A few comments on this demonstration:
It works with any set of real numbers, and
any size set. Supply some numbers, total their squared differences from
some other number, and then tell Solver to minimize that sum. The
result will always be the mean of the original set.
This
is a demonstration, not a proof. The proof that the squared differences
from the mean sums to a smaller total than from any other number is not
complex and it can be found in a variety of sources.
This discussion uses the terms differences and squared differences. You’ll find that it’s more common in statistical analysis to speak and write in terms of deviations and squared deviations.

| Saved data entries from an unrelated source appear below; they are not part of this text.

We ran r2SCAN on rhombohedral Ge3WN6 [R-3m] and found that its formation energy is -0.04 eV per atom.
We ran r2SCAN on tetragonal HgZnTe2 [P-4m2] and found that its net magnetic moment is 0.00 μB per atom.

Simulation summary

[DFT-PBE] orthorhombic TiGeSi [F222], (110) surface plane, thickness t = 6.4 Å: surface energy per unit area = 1.5 J m-2
[DFT-PBE] hexagonal Ta₆In₅ [P6₃/mmc], Ag-for-In substitution (next to 9 Ta), substituted fraction x = 1/20: lattice parameter along the a axis = 9.447 Å, unit cell dimension c = 5.707 Å, average distance from the dopant site to its 9 nearest neighbors = 2.978 Å, volumetric strain based on volume per atom = -0.260 %
[DFT-PBE] rhombohedral AlInO₃ [R3c], (112̄0) surface plane, thickness t = 5.2 Å: VBM depth below vacuum = 6.4 eV
[DFT-r2SCAN] cubic FeGe₂TaO₆ [Fm3̄m] (remark: doubtful): density of electronic states g(E) within roughly 0.4 eV on either side of the Fermi level = 0.449 states/eV per atom, spin polarization near the Fermi level = -31.56 %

This has to be the most roundabout way of
calculating a mean ever devised. The AVERAGE() function, for example,
is lots simpler. But the exercise using Solver in this section is
important for two reasons:
Understanding other concepts, including
correlation, regression, and the general linear model, will come much
easier if you have a good feel for the relationship between the mean of
a set of scores and the concept of minimizing squared deviations.
If
you have not yet used Excel’s Solver, you have now had a glimpse of it,
although in the context of a problem solved much more quickly using
other tools.
I have used a very simple statistical function,
AVERAGE(), as a context to discuss some basics of functions and
formulas in Excel. These basics apply to all Excel’s mathematical and
statistical functions, and to many functions in other categories as
well.